JAMES SUROWIECKI: Yeah, the CEO. That's a famous moment where he actually used an expletive to describe the guy on the conference call. That was one of the things that I think ultimately really hurt Enron. I, I think actually in this case all of their sort of opaqueness and their over-confidence really did come back to haunt them. There were a few people who were sort of banging the drugs against Enron over the past year. TheStreet.com, for example, had a columnist who had, who had been talking about Enron cooking the books for a while. And there were short sellers who were also doing the same. But part of the problem was even they were going on very flimsy con-- information because Enron was really just not saying very much.
BROOKE GLADSTONE:What about the impact of deregulation? I mean part of the reason why Enron was so difficult to follow and so difficult to report on is because there were all of those outside deals and all sorts of other things that they didn't disclose! But under the rules regarding the energy business, Enron didn't have to publicize its positions like they would have had to do if they dealt with pork bellies or any other commodity!
JAMES SUROWIECKI: Yeah, Enron's whole business was predicated on the idea that energy was just another commodity. In other words in the same way that you would trade pork bellies or wheat. But Enron was able to get around the Commodities and Futures Trade Commission regulations because energy wasn't considered a commodity for the purposes of the law. So in that sense Enron was basically able to play both ends against the middle.
BROOKE GLADSTONE: So what sorts of lessons can the business media draw?
JAMES SUROWIECKI:Well I think the first one which is sort of the obvious one is not to believe its own hype. The second thing would be, I think, to say that even though a company may seem to be utterly respectable and large -- I mean Enron was literally the seventh largest company in the United States in terms of its revenue --that doesn't mean that its behavior is going to be above board, and so you know you need to scrutinize it just as closely as you would scrutinize, say, that Internet startup that, that everyone now knows was, was a fraud. The last thing I would say also is I think that the media in -- business media in general has a very hard time dealing seriously with numbers.
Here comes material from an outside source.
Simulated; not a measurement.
{"formula": "AuPClF3", "space_group": "Pnma", "property": "phonon spectrum", "method": {"name": "harmonic phonons by finite displacements in r²SCAN+rVV10", "program": "The DFT code for the forces and phonopy 4.13 for the interpolation, with our own scripts for the force constants and sums", "known_error": "In our tests of r²SCAN on insulators without moments, the highest optical frequency at Γ, without any longitudinal shift, was typically 1.3% from the measured one (91 crystals) and the entropy at 298 K 1.2% (62), with nine in ten within about 6 and 4%, but one soft polar mode was 30% too low."}, "notes": ["The force constants are from frozen waves at 8 distinct wavevectors, on a superlattice that is at least 9 Å across.", "The LO–TO splitting is from Born charges and ε∞ found by perturbation theory with r²SCAN.", "The optical frequencies at Γ are without the shift of the longitudinal modes.", "The sums over the modes are given whether or not the crystal survives to each temperature, and leave out anharmonicity and thermal expansion.", "The low modes, which move whole molecules or free atoms against one another, weren't tested against measurement.", "An instability between the calculated wavevectors could be missed, as could a weak one to a uniform strain.", "The Debye temperature is that of a Debye spectrum with the same mean frequency, and can lie far from the usual one, which rests on the sound waves.", "The dispersion's lines are in the reciprocal axes of the conventional cell, and run from Γ up to the wave that doubles the primitive cell. A point with * is interpolated, which is least sure for the lowest branches, and can make a real mode imaginary. At ζ = 0 the longitudinal modes have their shift for that direction. On a superlattice under 10 Å across, a low mode with * can be off by half or more, as one was in our test of HfVGe.", "Wavevectors q are in the reciprocal axes of the conventional cell.", "The values leave out spin–orbit coupling.", "The remaining notes are on the crystal's structure and ground state.", "In a crystal of molecules, the gap in r²SCAN+rVV10 was typically 35 to 45% narrower than by G₀W₀ in our tests.", "With spin–orbit coupling a gap in r²SCAN+rVV10 is usually too narrow, so it needn't be nearer the real one than the gap without."], "caution": "Some of these results are doubtful; see the notes after them.", "structure": {"cell": {"a": 17.828, "b": 5.348, "c": 4.513}, "sites": [["Au", "4c", 0.0314, 0.25, 0.1442], ["P", "4c", 0.1475, 0.25, -0.0056], ["Cl", "4c", 0.4172, 0.25, 0.1179], ["F", "4c", 0.1703, 0.25, 0.6653], ["F", "8d", 0.1959, 0.0299, 0.105]], "relaxed_in": "r²SCAN+rVV10", "starting_structure": "a measured one from the Crystallography Open Database"}, "values": {"has_imaginary_modes": false, "highest_frequency_cm-1": 944, "optical_frequencies_at_gamma_cm-1": [20, 20, 29, 33, 35, 38, 40, 50, 52, 54, 55, 62, 63, 65, 68, 76, 82, 89, 91, 91, 94, 96, 98, 108, 110, 139, 141, 147, 151, 207, 208, 209, 210, 214, 215, 215, 217, 237, 242, 246, 251, 327, 330, 330, 331, 372, 372, 374, 374, 379, 379, 382, 382, 518, 539, 540, 543, 885, 899, 899, 902, 902, 911, 911, 917, 918, 932, 935, 937], "highest_longitudinal_frequency_at_gamma_cm-1": 939, "frequencies_at_zone_boundary_cm-1": {"q = (1/2, 0, 0)": [11, 11, 13, 13, 21, 21, 36, 36, 37, 37, 52, 52, 54, 54, 64, 64, 65, 65, 79, 79, 91, 91, 92, 92, 98, 98, 109, 109, 140, 140, 149, 149, 208, 208, 208, 208, 215, 215, 216, 216, 239, 239, 249, 249, 330, 330, 331, 331, 372, 372, 374, 374, 379, 379, 382, 382, 539, 539, 544, 544, 899, 899, 902, 902, 911, 911, 918, 918, 933, 933, 938, 938], "q = (0, 1/2, 0)": [30, 30, 33, 33, 34, 34, 38, 38, 47, 47, 48, 48, 56, 56, 62, 62, 74, 74, 79, 79, 100, 100, 102, 102, 120, 120, 123, 123, 130, 130, 131, 131, 208, 208, 212, 212, 213, 213, 216, 216, 246, 246, 246, 246, 326, 326, 326, 326, 377, 377, 377, 377, 381, 381, 381, 381, 525, 525, 525, 525, 890, 890, 893, 893, 904, 904, 904, 904, 938, 938, 941, 941], "q = (0, 1/2, 1/2)": [30, 30, 34, 34, 45, 45, 47, 47, 49, 49, 51, 51, 64, 64, 65, 65, 92, 92, 93, 93, 96, 96, 98, 98, 106, 106, 106, 106, 131, 131, 132, 132, 206, 206, 209, 209, 217, 217, 219, 219, 245, 245, 246, 246, 324, 324, 324, 324, 379, 379, 379, 379, 382, 382, 382, 382, 522, 522, 523, 523, 891, 891, 893, 893, 915, 915, 915, 915, 940, 940, 940, 940], "q = (1/2, 1/2, 1/2)": [32, 32, 32, 32, 47, 47, 47, 47, 50, 50, 50, 50, 65, 65, 65, 65, 93, 93, 93, 93, 97, 97, 97, 97, 106, 106, 106, 106, 131, 131, 131, 131, 208, 208, 208, 208, 218, 218, 218, 218, 246, 246, 246, 246, 324, 324, 324, 324, 379, 379, 379, 379, 382, 382, 382, 382, 523, 523, 523, 523, 892, 892, 892, 892, 915, 915, 915, 915, 940, 940, 940, 940], "q = (1/2, 1/2, 0)": [33, 33, 33, 33, 35, 35, 35, 35, 48, 48, 48, 48, 58, 58, 58, 58, 77, 77, 77, 77, 101, 101, 101, 101, 122, 122, 122, 122, 130, 130, 130, 130, 210, 210, 210, 210, 215, 215, 215, 215, 246, 246, 246, 246, 326, 326, 326, 326, 377, 377, 377, 377, 381, 381, 381, 381, 525, 525, 525, 525, 892, 892, 892, 892, 904, 904, 904, 904, 939, 939, 939, 939], "q = (0, 0, 1/2)": [34, 34, 38, 38, 40, 40, 45, 45, 48, 48, 54, 54, 54, 54, 67, 67, 81, 81, 86, 86, 90, 90, 102, 102, 106, 106, 116, 116, 137, 137, 138, 138, 209, 209, 211, 211, 212, 212, 213, 213, 245, 245, 247, 247, 328, 328, 333, 333, 376, 376, 376, 376, 382, 382, 382, 382, 523, 523, 527, 527, 890, 890, 901, 901, 906, 906, 907, 907, 942, 942, 943, 943], "q = (1/2, 0, 1/2)": [35, 35, 36, 36, 43, 43, 44, 44, 47, 47, 54, 54, 54, 54, 66, 66, 81, 81, 86, 86, 90, 90, 102, 102, 106, 106, 116, 116, 137, 137, 138, 138, 209, 209, 211, 211, 212, 212, 213, 213, 245, 245, 246, 246, 328, 328, 333, 333, 376, 376, 376, 376, 382, 382, 382, 382, 523, 523, 527, 527, 890, 890, 901, 901, 906, 906, 907, 907, 942, 942, 943, 943]}, "dispersion_cm-1": {"(ζ, 0, 0)": {"ζ = 0": [0, 0, 0, 20, 20, 29, 33, 35, 38, 40, 50, 53, 54, 55, 62, 63, 65, 68, 76, 82, 89, 91, 93, 94, 96, 98, 108, 110, 139, 141, 147, 151, 207, 208, 209, 210, 214, 215, 215, 217, 237, 243, 246, 251, 330, 330, 331, 331, 372, 372, 374, 374, 379, 379, 381, 382, 539, 540, 543, 544, 899, 899, 902, 902, 911, 911, 917, 918, 932, 935, 937, 939], "ζ = 1/4*": [6, 6, 11, 17, 18, 30, 32, 34, 38, 40, 51, 53, 54, 55, 63, 63, 65, 67, 77, 81, 89, 91, 92, 92, 97, 98, 108, 110, 139, 140, 148, 151, 207, 208, 208, 209, 214, 215, 215, 217, 238, 241, 247, 251, 330, 330, 331, 331, 372, 372, 374, 374, 379, 379, 382, 382, 539, 540, 543, 544, 899, 899, 902, 902, 911, 911, 917, 918, 932, 934, 937, 939], "ζ = 1/2": [11, 11, 13, 13, 21, 21, 36, 36, 37, 37, 52, 52, 54, 54, 64, 64, 65, 65, 79, 79, 91, 91, 92, 92, 98, 98, 109, 109, 140, 140, 149, 149, 208, 208, 208, 208, 215, 215, 216, 216, 239, 239, 249, 249, 330, 330, 331, 331, 372, 372, 374, 374, 379, 379, 382, 382, 539, 539, 544, 544, 899, 899, 902, 902, 911, 911, 918, 918, 933, 933, 938, 938]}, "(0, ζ, 0)": {"ζ = 0": [0, 0, 0, 20, 20, 29, 33, 35, 38, 40, 50, 53, 54, 55, 62, 63, 65, 68, 76, 82, 89, 91, 91, 94, 98, 108, 110, 113, 139, 147, 150, 151, 207, 208, 209, 210, 214, 215, 215, 217, 237, 242, 246, 251, 327, 330, 330, 331, 372, 372, 374, 379, 379, 379, 382, 382, 518, 539, 540, 543, 885, 899, 902, 902, 911, 911, 917, 918, 923, 932, 935, 937], "ζ = 1/4*": [18, 21, 24, 26, 28, 32, 32, 40, 44, 46, 48, 49, 54, 56, 60, 64, 70, 73, 74, 81, 93, 94, 102, 105, 107, 107, 109, 118, 138, 141, 142, 146, 205, 208, 212, 213, 214, 215, 216, 217, 239, 243, 246, 251, 326, 328, 328, 328, 374, 375, 378, 378, 379, 380, 381, 381, 519, 531, 532, 534, 886, 895, 898, 902, 902, 908, 909, 909, 927, 933, 938, 941], "ζ = 1/2": [30, 30, 33, 33, 34, 34, 38, 38, 47, 47, 48, 48, 56, 56, 62, 62, 74, 74, 79, 79, 100, 100, 102, 102, 120, 120, 123, 123, 130, 130, 131, 131, 208, 208, 212, 212, 213, 213, 216, 216, 246, 246, 246, 246, 326, 326, 326, 326, 377, 377, 377, 377, 381, 381, 381, 381, 525, 525, 525, 525, 890, 890, 893, 893, 904, 904, 904, 904, 938, 938, 941, 941]}, "(0, 0, ζ)": {"ζ = 0": [0, 0, 0, 20, 20, 29, 33, 35, 38, 40, 50, 53, 54, 55, 62, 63, 65, 68, 76, 82, 89, 91, 94, 96, 98, 108, 109, 110, 139, 141, 147, 151, 207, 208, 209, 210, 214, 215, 215, 217, 237, 242, 246, 251, 327, 330, 330, 334, 372, 372, 374, 374, 379, 382, 382, 384, 518, 539, 540, 543, 885, 899, 899, 902, 911, 911, 917, 918, 931, 932, 935, 937], "ζ = 1/4*": [16, 22, 28, 29, 30, 36, 40, 44, 47, 49, 53, 54, 56, 59, 65, 66, 70, 74, 85, 90, 90, 91, 95, 98, 103, 107, 111, 113, 136, 137, 143, 146, 206, 209, 210, 210, 213, 214, 214, 216, 240, 243, 247, 250, 328, 329, 331, 333, 374, 374, 375, 375, 381, 382, 382, 383, 518, 529, 531, 535, 885, 899, 901, 901, 901, 914, 914, 914, 925, 930, 941, 943], "ζ = 1/2": [34, 34, 38, 38, 40, 40, 45, 45, 48, 48, 54, 54, 54, 54, 67, 67, 81, 81, 86, 86, 90, 90, 102, 102, 106, 106, 116, 116, 137, 137, 138, 138, 209, 209, 211, 211, 212, 212, 213, 213, 245, 245, 247, 247, 328, 328, 333, 333, 376, 376, 376, 376, 382, 382, 382, 382, 523, 523, 527, 527, 890, 890, 901, 901, 906, 906, 907, 907, 942, 942, 943, 943]}}, "density_of_states": {"bin_width_cm-1": 50, "percent_of_modes": [15, 18, 12, 0, 16, 0, 6, 11, 0, 0, 6, 0, 0, 0, 0, 0, 0, 4, 12]}, "mean_frequency_cm-1": 313, "mean_frequency_by_element_cm-1": {"Au": 82, "P": 540, "Cl": 168, "F": 362}, "debye_temperature_of_the_mean_frequency_K": 600, "widest_gap_cm-1": 341, "branch_groups": [{"branches": 32, "range_cm-1": [0, 151], "kinetic_energy_percent": {"F": 36, "Au": 32, "Cl": 25}}, {"branches": 8, "range_cm-1": [205, 219], "kinetic_energy_percent": {"F": 72, "P": 18}}, {"branches": 4, "range_cm-1": [237, 251], "kinetic_energy_percent": {"F": 63, "Au": 17, "P": 13}}, {"branches": 4, "range_cm-1": [324, 334], "kinetic_energy_percent": {"Cl": 79, "Au": 16}}, {"branches": 8, "range_cm-1": [372, 384], "kinetic_energy_percent": {"F": 82, "P": 16}}, {"branches": 4, "range_cm-1": [518, 544], "kinetic_energy_percent": {"F": 60, "P": 39}}, {"branches": 12, "range_cm-1": [885, 944], "kinetic_energy_percent": {"F": 58, "P": 42}}], "zero_point_energy_meV_per_atom": 58.1, "vibrational_free_energy_meV_per_atom": {"50 K": 57, "100 K": 52, "200 K": 33, "298 K": 5, "600 K": -118, "1000 K": -335}, "vibrational_entropy_J_per_K_mol_atoms": {"50 K": 6.1, "100 K": 13.1, "200 K": 23.5, "298 K": 30.9, "600 K": 46.0, "1000 K": 58.1}, "isochoric_heat_capacity_J_per_K_mol_atoms": {"50 K": 7.8, "100 K": 12.5, "200 K": 17.3, "298 K": 19.8, "600 K": 23.1, "1000 K": 24.2}, "isochoric_specific_heat_at_298_K_J_per_g_K": 0.371, "mean_on_site_force_constant_N_per_m": {"Au": 174, "P": 749, "Cl": 83, "F": 247}, "rms_displacement_along_one_axis_at_298_K_Å": {"Au": 0.16, "P": 0.157, "Cl": 0.182, "F": 0.192}, "rms_displacement_along_one_axis_at_0_K_Å": {"Au": 0.044, "P": 0.053, "Cl": 0.067, "F": 0.075}, "rms_displacement_by_axis_at_298_K_Å": {"Au": {"a": 0.153, "b": 0.161, "c": 0.165}, "P": {"a": 0.15, "b": 0.169, "c": 0.151}, "Cl": {"a": 0.169, "b": 0.173, "c": 0.202}, "F": {"a": 0.187, "b": 0.208, "c": 0.18}}}, "ground_state": {"method": "r²SCAN+rVV10", "program": "dft", "energy_above_hull_meV_per_atom": 0, "magnetic_order": "none"}, "notes_on_the_results": {"notes": ["The zone's boundary is listed only where a wave doubles the cell. The softest mode there has 60% of its kinetic energy on Au, 18% on F and 11% on Cl, and moves the atoms mostly along c.", "The displacements are rough, since they rest on long waves that slide layers, chains or molecules past one another.", "The remaining notes are on the crystal's structure and ground state.", "Its volume ends 7% smaller than in the measured structure from which it began. The calculation leaves out thermal and zero-point expansion."]}, "run_times": {"this_property": ["r²SCAN+rVV10 single point, 92 runs: from 18 s (24 atoms, 64 k-points) to 85 s (48 atoms, 32 k-points) on 16 vCPUs (Intel Xeon), summing to 71 min.", "r²SCAN DFPT permittivity and Born charges with their ground state (24 atoms, 24 k-points, further k-points of its own for the field's response): 40 s on 16 vCPUs (Intel Xeon).", "phonopy, phonon spectrum and thermal properties from given force constants (24 atoms): 5 s on 4 vCPUs (AMD EPYC).", "phonopy, phonon density of states from given force constants (24 atoms): 3 s on 4 vCPUs (AMD EPYC).", "phonopy, phonon dispersion from given force constants (24 atoms): 2 s on 4 vCPUs (AMD EPYC).", "Together these used 19 vCPU-hours."]}}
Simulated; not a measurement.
{"series": "On β-ZrF₄(100) with one added ZrF₄ unit, MCl₄ hands one Cl to one Zr atom, and leaves with one of the surface's halogen atoms", "what_changes": "the central atom M", "about": "These values are gathered from the members' own records, and the series may have further members that aren't given here. A pair of members is compared in the methods that have both. The methods disagree on it if two put it in opposite orders, each by more than any stated margin, and it's otherwise too close to tell if one is within that margin. Signs are counted likewise. A percentage is null where the mean size is within the margin. Agreement between methods doesn't show that they're right.", "quantities": [{"quantity": "the largest rise on the whole way from the reactants to the products, any desorption included, in eV", "methods_and_checks": ["A model of a step in thermal atomic layer etching. Materials and reagents are varied systematically, so this pair needn't be a known or workable etch. A star marks what is bound to the surface. Each gas is the one written molecule, though some would condense or form dimers, as those of Al and Ga do strongly. Plane-wave PAW DFT on slabs in the DFT code, with no zero-point terms. A learned potential proposed the structures, r²SCAN+rVV10 converged them, and any other method is a single point on those. This sort missed our check against the temperatures at which chlorosilanes begin to exchange Cl for F on fluoride powders, which tests only an order. Over 14 cases, the path's highest point over the free reagent in r²SCAN+rVV10 put 16 of 22 like pairs (73%) in the measured order, where the mark was 75% and chance gives 50%. No other reagent or sort of surface was tested. Si(CH₃)₄, which doesn't react, lay above SiCl₄ on 5 of the 5 fluorides that have both values, where the mark was 5 of 6. No single step's measured barrier was found. RPBE has no dispersion term, so can put a state that dispersion binds, as it does a large adsorbed molecule, far too high. The methods' agreement is therefore also counted without it. A search with twice the effort and another seed led DFT to a highest saddle or a product over 0.1 eV lower in 8 of 28 repeated cases (by up to 1.19 eV), and to another sort of outcome in 3. On bare oxides alone, it found a lower one in 4 of 7. Bound states in which the gas has reacted weren't searched for, so a largest rise can be too low. In 20 of 246 exchanges DFT happened on a deeper bound state that raises it by 0.1 to 0.6 eV (5 to 56% of the higher value)."], "members": [{"member": "Si", "note": "F* + SiCl₄ → Cl* + SiFCl₃. Si goes to a terminal F of the same Zr atom.", "r²SCAN+rVV10": 0.63, "HSE06-D3(BJ)": 0.73, "rev-vdW-DF2": 0.66, "RPBE": 1.04, "ωB97M-V": 0.67}, {"member": "Ti", "note": "F* + TiCl₄ → Cl* + TiFCl₃. Ti goes to a terminal F of the same Zr atom. The Ti–F bond is already made at the path's start, and its forming may have a barrier. In r²SCAN+rVV10 this path's own products lie 1.0 eV above the saddle. Its own record lists a doubt.", "r²SCAN+rVV10": 1.23, "HSE06-D3(BJ)": 1.06, "rev-vdW-DF2": 0.73, "RPBE": 1.07, "ωB97M-V": 1.21}], "agreement": {"margin": 0.03, "all methods but RPBE": {"on_each_member's_sign": {"agree": 2, "disagree": 0}, "on_each_pair's_order": {"agree": 1, "disagree": 0}}, "all methods": {"on_each_member's_sign": {"agree": 2, "disagree": 0}, "on_each_pair's_order": {"agree": 0, "disagree": 0, "too_close_to_tell": 1}}, "HSE06-D3(BJ) against r²SCAN+rVV10": {"on_each_member's_sign": {"agree": 2, "disagree": 0}, "on_each_pair's_order": {"agree": 1, "disagree": 0}, "mean_difference": -0.035, "mean_absolute_difference_as_percent_of_the_mean_size": 14.5, "mean_absolute_difference_in_changes_between_members_as_percent_of_their_mean_size": 45.0}, "rev-vdW-DF2 against r²SCAN+rVV10": {"on_each_member's_sign": {"agree": 2, "disagree": 0}, "on_each_pair's_order": {"agree": 1, "disagree": 0}, "mean_difference": -0.235, "mean_absolute_difference_as_percent_of_the_mean_size": 28.5, "mean_absolute_difference_in_changes_between_members_as_percent_of_their_mean_size": 88.3}, "ωB97M-V against r²SCAN+rVV10": {"on_each_member's_sign": {"agree": 2, "disagree": 0}, "on_each_pair's_order": {"agree": 1, "disagree": 0}, "mean_difference": 0.01, "mean_absolute_difference_as_percent_of_the_mean_size": 3.2, "mean_absolute_difference_in_changes_between_members_as_percent_of_their_mean_size": 10.0}, "RPBE against r²SCAN+rVV10": {"on_each_member's_sign": {"agree": 2, "disagree": 0}, "on_each_pair's_order": {"agree": 0, "disagree": 0, "too_close_to_tell": 1}, "mean_difference": 0.125, "mean_absolute_difference_as_percent_of_the_mean_size": 30.6, "mean_absolute_difference_in_changes_between_members_as_percent_of_their_mean_size": 95.0}}}, {"quantity": "the adsorption energy, in eV", "methods_and_checks": ["A model of a step in thermal atomic layer etching. Materials and reagents are varied systematically, so this pair needn't be a known or workable etch. A star marks what is bound to the surface. Each gas is the one written molecule, though some would condense or form dimers, as those of Al and Ga do strongly. Plane-wave PAW DFT on slabs in the DFT code, with no zero-point terms. A learned potential proposed the structures, r²SCAN+rVV10 converged them, and any other method is a single point on those. This sort missed our check against the temperatures at which chlorosilanes begin to exchange Cl for F on fluoride powders, which tests only an order. Over 14 cases, the path's highest point over the free reagent in r²SCAN+rVV10 put 16 of 22 like pairs (73%) in the measured order, where the mark was 75% and chance gives 50%. No other reagent or sort of surface was tested. Si(CH₃)₄, which doesn't react, lay above SiCl₄ on 5 of the 5 fluorides that have both values, where the mark was 5 of 6. No single step's measured barrier was found. RPBE has no dispersion term, so can put a state that dispersion binds, as it does a large adsorbed molecule, far too high. The methods' agreement is therefore also counted without it. A search with twice the effort and another seed led DFT to a highest saddle or a product over 0.1 eV lower in 8 of 28 repeated cases (by up to 1.19 eV), and to another sort of outcome in 3. On bare oxides alone, it found a lower one in 4 of 7. Bound states in which the gas has reacted weren't searched for, so a largest rise can be too low. In 20 of 246 exchanges DFT happened on a deeper bound state that raises it by 0.1 to 0.6 eV (5 to 56% of the higher value)."], "members": [{"member": "Si", "note": "F* + SiCl₄ → Cl* + SiFCl₃.", "r²SCAN+rVV10": -0.46, "HSE06-D3(BJ)": -0.53, "rev-vdW-DF2": -0.34, "RPBE": 0.32, "ωB97M-V": -0.46}, {"member": "Ti", "note": "F* + TiCl₄ → Cl* + TiFCl₃. The gas is bound as an adduct, by its Ti to the surface's F. Its own record lists a doubt.", "r²SCAN+rVV10": -1.16, "HSE06-D3(BJ)": -1.0, "rev-vdW-DF2": -0.62, "RPBE": 1.02, "ωB97M-V": -1.15}], "agreement": {"margin": 0.03, "all methods but RPBE": {"on_each_member's_sign": {"agree": 2, "disagree": 0}, "on_each_pair's_order": {"agree": 1, "disagree": 0}}, "all methods": {"on_each_member's_sign": {"agree": 0, "disagree": 2}, "on_each_pair's_order": {"agree": 0, "disagree": 1}}, "HSE06-D3(BJ) against r²SCAN+rVV10": {"on_each_member's_sign": {"agree": 2, "disagree": 0}, "on_each_pair's_order": {"agree": 1, "disagree": 0}, "mean_difference": 0.045, "mean_absolute_difference_as_percent_of_the_mean_size": 14.2, "mean_absolute_difference_in_changes_between_members_as_percent_of_their_mean_size": 32.9}, "rev-vdW-DF2 against r²SCAN+rVV10": {"on_each_member's_sign": {"agree": 2, "disagree": 0}, "on_each_pair's_order": {"agree": 1, "disagree": 0}, "mean_difference": 0.33, "mean_absolute_difference_as_percent_of_the_mean_size": 40.7, "mean_absolute_difference_in_changes_between_members_as_percent_of_their_mean_size": 60.0}, "ωB97M-V against r²SCAN+rVV10": {"on_each_member's_sign": {"agree": 2, "disagree": 0}, "on_each_pair's_order": {"agree": 1, "disagree": 0}, "mean_difference": 0.005, "mean_absolute_difference_as_percent_of_the_mean_size": 0.6, "mean_absolute_difference_in_changes_between_members_as_percent_of_their_mean_size": 1.4}, "RPBE against r²SCAN+rVV10": {"on_each_member's_sign": {"agree": 0, "disagree": 2}, "on_each_pair's_order": {"agree": 0, "disagree": 1}, "mean_difference": 1.48, "mean_absolute_difference_as_percent_of_the_mean_size": 182.7, "mean_absolute_difference_in_changes_between_members_as_percent_of_their_mean_size": 200.0}}}, {"quantity": "the reaction energy, in eV", "methods_and_checks": ["A model of a step in thermal atomic layer etching. Materials and reagents are varied systematically, so this pair needn't be a known or workable etch. A star marks what is bound to the surface. Each gas is the one written molecule, though some would condense or form dimers, as those of Al and Ga do strongly. Plane-wave PAW DFT on slabs in the DFT code, with no zero-point terms. A learned potential proposed the structures, r²SCAN+rVV10 converged them, and any other method is a single point on those. This sort missed our check against the temperatures at which chlorosilanes begin to exchange Cl for F on fluoride powders, which tests only an order. Over 14 cases, the path's highest point over the free reagent in r²SCAN+rVV10 put 16 of 22 like pairs (73%) in the measured order, where the mark was 75% and chance gives 50%. No other reagent or sort of surface was tested. Si(CH₃)₄, which doesn't react, lay above SiCl₄ on 5 of the 5 fluorides that have both values, where the mark was 5 of 6. No single step's measured barrier was found. RPBE has no dispersion term, so can put a state that dispersion binds, as it does a large adsorbed molecule, far too high. The methods' agreement is therefore also counted without it. A search with twice the effort and another seed led DFT to a highest saddle or a product over 0.1 eV lower in 8 of 28 repeated cases (by up to 1.19 eV), and to another sort of outcome in 3. On bare oxides alone, it found a lower one in 4 of 7. Bound states in which the gas has reacted weren't searched for, so a largest rise can be too low. In 20 of 246 exchanges DFT happened on a deeper bound state that raises it by 0.1 to 0.6 eV (5 to 56% of the higher value)."], "members": [{"member": "Si", "note": "F* + SiCl₄ → Cl* + SiFCl₃.", "r²SCAN+rVV10": -0.27, "HSE06-D3(BJ)": -0.23, "rev-vdW-DF2": -0.19, "RPBE": -0.1, "ωB97M-V": -0.24}, {"member": "Ti", "note": "F* + TiCl₄ → Cl* + TiFCl₃. Its own record lists a doubt.", "r²SCAN+rVV10": 0.06, "HSE06-D3(BJ)": 0.06, "rev-vdW-DF2": 0.09, "RPBE": 0.13, "ωB97M-V": 0.05}], "agreement": {"margin": 0.03, "all methods but RPBE": {"on_each_member's_sign": {"agree": 2, "disagree": 0}, "on_each_pair's_order": {"agree": 1, "disagree": 0}}, "all methods": {"on_each_member's_sign": {"agree": 2, "disagree": 0}, "on_each_pair's_order": {"agree": 1, "disagree": 0}}, "HSE06-D3(BJ) against r²SCAN+rVV10": {"on_each_member's_sign": {"agree": 2, "disagree": 0}, "on_each_pair's_order": {"agree": 1, "disagree": 0}, "mean_difference": 0.02, "mean_absolute_difference_as_percent_of_the_mean_size": 12.1, "mean_absolute_difference_in_changes_between_members_as_percent_of_their_mean_size": 12.1}, "rev-vdW-DF2 against r²SCAN+rVV10": {"on_each_member's_sign": {"agree": 2, "disagree": 0}, "on_each_pair's_order": {"agree": 1, "disagree": 0}, "mean_difference": 0.055, "mean_absolute_difference_as_percent_of_the_mean_size": 33.3, "mean_absolute_difference_in_changes_between_members_as_percent_of_their_mean_size": 15.2}, "ωB97M-V against r²SCAN+rVV10": {"on_each_member's_sign": {"agree": 2, "disagree": 0}, "on_each_pair's_order": {"agree": 1, "disagree": 0}, "mean_difference": 0.01, "mean_absolute_difference_as_percent_of_the_mean_size": 12.1, "mean_absolute_difference_in_changes_between_members_as_percent_of_their_mean_size": 12.1}, "RPBE against r²SCAN+rVV10": {"on_each_member's_sign": {"agree": 2, "disagree": 0}, "on_each_pair's_order": {"agree": 1, "disagree": 0}, "mean_difference": 0.12, "mean_absolute_difference_as_percent_of_the_mean_size": 72.7, "mean_absolute_difference_in_changes_between_members_as_percent_of_their_mean_size": 30.3}}}]}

There are some exceptions to this --TheStreet.com actually is, is one of them, I think. But part of that is because numbers tend to be boring or seem boring, but it's that kind of digging that gets you the stories in, in the case of something like Enron. And so, you know, now that Enron's bankrupt everyone's willing to write these stories, but the question is why weren't they willing to write them, you know, in June even, and I think part of it is that it's a harder pitch to say well what I want to do is dig into this balance sheet.
BROOKE GLADSTONE:How important do you think the cable business newscasts are to all of this and how well do you think they handled Enron? Any red flags at all?
JAMES SUROWIECKI: You know my impression of the cable newscasts in general is that CNBC and CNN-FN are not for the most part very well equipped to deal with stories of this, of this kind. I mean if you think about how hard it is to write about this kind of stuff, doing this kind of stuff on television is infinitely harder.
BROOKE GLADSTONE: I think I'm going to stick with my Ouija board.
JAMES SUROWIECKI: I think you're probably better off [LAUGHS] that way.
BROOKE GLADSTONE: James Surowiecki, thank you very much.
JAMES SUROWIECKI: Thanks for having me. I appreciate it.
BROOKE GLADSTONE: James Surowiecki writes on business matters for The New Yorker.